Parquet
The format to standardize on. Parquet files are compressed, store the column types (dates stay dates), and can be read partially — dpyr only touches the columns and rows your chain needs. If your project reads the same data many times, convert it to parquet once:
read("survey.csv").write("survey.parquet")
Reading
from dpyr import read, col
trees = read("trees.parquet") # .pq works too
trees.filter(col.species == "sugar maple").collect()
No options, no second argument — a parquet file is one table, complete
with its schema. Reads are lazy scans: opening the file is instant, and
work happens at collect().
Many files at once
Globs work, which is how partitioned datasets are usually stored:
read("plots/*.parquet") # every file in the folder, one frame
read("logs/2026-*/**.parquet") # nested folders too
All files must share the same columns; they're read as one big table.
Writing
result.write("summary.parquet")
On the duckdb backend this compiles to an in-engine
COPY (<query>) TO ... (FORMAT PARQUET) — the rows go straight from
the database to the file. On polars it streams, so results larger than
RAM can still be written.
When things go wrong
- File doesn't exist — the error names the path; check spelling and working directory.
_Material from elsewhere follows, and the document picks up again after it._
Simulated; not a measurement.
{"series": "Core levels after adsorption of chlorinating gases on amorphous Si₃N₄ with 4.3 NH₂ and 4.3 NH per nm²", "what_changes": "the gas", "about": "These values are gathered from the members' own records, and the series may have further members that aren't given here. A pair of members is compared in the methods that have both. The methods disagree on it if two put it in opposite orders, each by more than any stated margin, and it's otherwise too close to tell if one is within that margin. Signs are counted likewise. A percentage is null where the mean size is within the margin. Agreement between methods doesn't show that they're right.", "quantities": [{"quantity": "Cl 2p3/2 binding energy from the clean face's vacuum level, in eV", "methods_and_checks": ["Plane-wave PAW DFT in VASP 6.6.1, as the difference of total energies with and without a core hole, corrected on a surface for the hole's periodic images. Each functional takes the same structure, which r²SCAN+rVV10 in our DFT code relaxed, mostly from a learned potential's proposal. Each element's binding energies are tied to one measured line, so the functionals' agreement on their size shows little, and it's their changes between members that test them. A member with unlike atoms of an element gives the sort that its note names. Outside metals each face has its own zero, its vacuum level, so a change of binding energy between faces includes that of their potentials, and spectra wouldn't show it as it stands. Members can differ in their site and coverage, and their own records have the known errors."], "members": [{"member": "Cl2", "note": "2p3/2 of Cl in Cl2, bonded to Cl, and to N of the surface; its own record has a doubt; its sort is unchecked against measurements", "r²SCAN": 203.67, "HSE06": 203.88, "PBEsol": 203.59}, {"member": "BCl3", "note": "2p3/2 of Cl in BCl3, bonded to B; its sort is unchecked against measurements", "r²SCAN": 202.86, "HSE06": 202.84, "PBEsol": 202.89}], "agreement": {"margin": 0.1, "all methods": {"on_each_member's_sign": {"agree": 2, "disagree": 0}, "on_each_pair's_order": {"agree": 1, "disagree": 0}}, "HSE06 against r²SCAN": {"on_each_member's_sign": {"agree": 2, "disagree": 0}, "on_each_pair's_order": {"agree": 1, "disagree": 0}, "mean_difference": 0.095, "mean_absolute_difference_as_percent_of_the_mean_size": 0.1, "mean_absolute_difference_in_changes_between_members_as_percent_of_their_mean_size": 28.4}, "PBEsol against r²SCAN": {"on_each_member's_sign": {"agree": 2, "disagree": 0}, "on_each_pair's_order": {"agree": 1, "disagree": 0}, "mean_difference": -0.025, "mean_absolute_difference_as_percent_of_the_mean_size": 0.0, "mean_absolute_difference_in_changes_between_members_as_percent_of_their_mean_size": 13.6}}}, {"quantity": "shift of the named atom's line from the free molecule's, in eV", "methods_and_checks": ["Plane-wave PAW DFT in VASP 6.6.1, as the difference of total energies with and without a core hole, corrected on a surface for the hole's periodic images. Each functional takes the same structure, which r²SCAN+rVV10 in our DFT code relaxed, mostly from a learned potential's proposal. Each element's binding energies are tied to one measured line, so the functionals' agreement on their size shows little, and it's their changes between members that test them. A member with unlike atoms of an element gives the sort that its note names. Outside metals each face has its own zero, its vacuum level, so a change of binding energy between faces includes that of their potentials, and spectra wouldn't show it as it stands. Members can differ in their site and coverage, and their own records have the known errors."], "members": [{"member": "Cl2", "note": "2p3/2 of Cl in Cl2, bonded to Cl, and to N of the surface; counted from free Cl2's Cl bonded to Cl; its own record has a doubt; its sort is unchecked against measurements", "r²SCAN": -4.25, "HSE06": -4.02, "PBEsol": -4.32}, {"member": "BCl3", "note": "1s of B in BCl3, bonded to 3 Cl, and to N of the surface; counted from free BCl3's B bonded to 3 Cl; its sort is unchecked against measurements", "r²SCAN": -3.65, "HSE06": -3.75, "PBEsol": -3.61}], "agreement": {"margin": 0.1, "all methods": {"on_each_member's_sign": {"agree": 2, "disagree": 0}, "on_each_pair's_order": {"agree": 1, "disagree": 0}}, "HSE06 against r²SCAN": {"on_each_member's_sign": {"agree": 2, "disagree": 0}, "on_each_pair's_order": {"agree": 1, "disagree": 0}, "mean_difference": 0.065, "mean_absolute_difference_as_percent_of_the_mean_size": 4.2, "mean_absolute_difference_in_changes_between_members_as_percent_of_their_mean_size": 55.0}, "PBEsol against r²SCAN": {"on_each_member's_sign": {"agree": 2, "disagree": 0}, "on_each_pair's_order": {"agree": 1, "disagree": 0}, "mean_difference": -0.015, "mean_absolute_difference_as_percent_of_the_mean_size": 1.4, "mean_absolute_difference_in_changes_between_members_as_percent_of_their_mean_size": 18.3}}}, {"quantity": "shift from the substrate's own line, of a surface atom that the species has changed, in eV", "methods_and_checks": ["Plane-wave PAW DFT in VASP 6.6.1, as the difference of total energies with and without a core hole, corrected on a surface for the hole's periodic images. Each functional takes the same structure, which r²SCAN+rVV10 in our DFT code relaxed, mostly from a learned potential's proposal. Each element's binding energies are tied to one measured line, so the functionals' agreement on their size shows little, and it's their changes between members that test them. A member with unlike atoms of an element gives the sort that its note names. Outside metals each face has its own zero, its vacuum level, so a change of binding energy between faces includes that of their potentials, and spectra wouldn't show it as it stands. Members can differ in their site and coverage, and their own records have the known errors."], "members": [{"member": "Cl2", "note": "1s of surface N bonded to 2 H and Si, and to Cl of the species; its sort is unchecked against measurements", "r²SCAN": 2.29, "HSE06": 2.2, "PBEsol": 2.15}, {"member": "BCl3", "note": "1s of surface N bonded to H and 2 Si, and to B of the species; its sort is unchecked against measurements", "r²SCAN": 1.68, "HSE06": 1.7, "PBEsol": 1.58}], "agreement": {"margin": 0.1, "all methods": {"on_each_member's_sign": {"agree": 2, "disagree": 0}, "on_each_pair's_order": {"agree": 1, "disagree": 0}}, "HSE06 against r²SCAN": {"on_each_member's_sign": {"agree": 2, "disagree": 0}, "on_each_pair's_order": {"agree": 1, "disagree": 0}, "mean_difference": -0.035, "mean_absolute_difference_as_percent_of_the_mean_size": 2.8, "mean_absolute_difference_in_changes_between_members_as_percent_of_their_mean_size": 18.0}, "PBEsol against r²SCAN": {"on_each_member's_sign": {"agree": 2, "disagree": 0}, "on_each_pair's_order": {"agree": 1, "disagree": 0}, "mean_difference": -0.12, "mean_absolute_difference_as_percent_of_the_mean_size": 6.0, "mean_absolute_difference_in_changes_between_members_as_percent_of_their_mean_size": 6.6}}}]}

read(table=...) does not apply to parquet files— you passed a second argument. Parquet has no sheets or tables; just the path.- Glob matches nothing — you'll get an empty-source error from the
engine. Test the pattern with
import glob; glob.glob("plots/*.parquet").
Good to know
- Parquet + dpyr is the lazy combination:
read()costs nothing, and filters and column selections are pushed into the file read itself. - This is also the best format for remote data — over HTTP or S3, only the needed byte ranges are downloaded.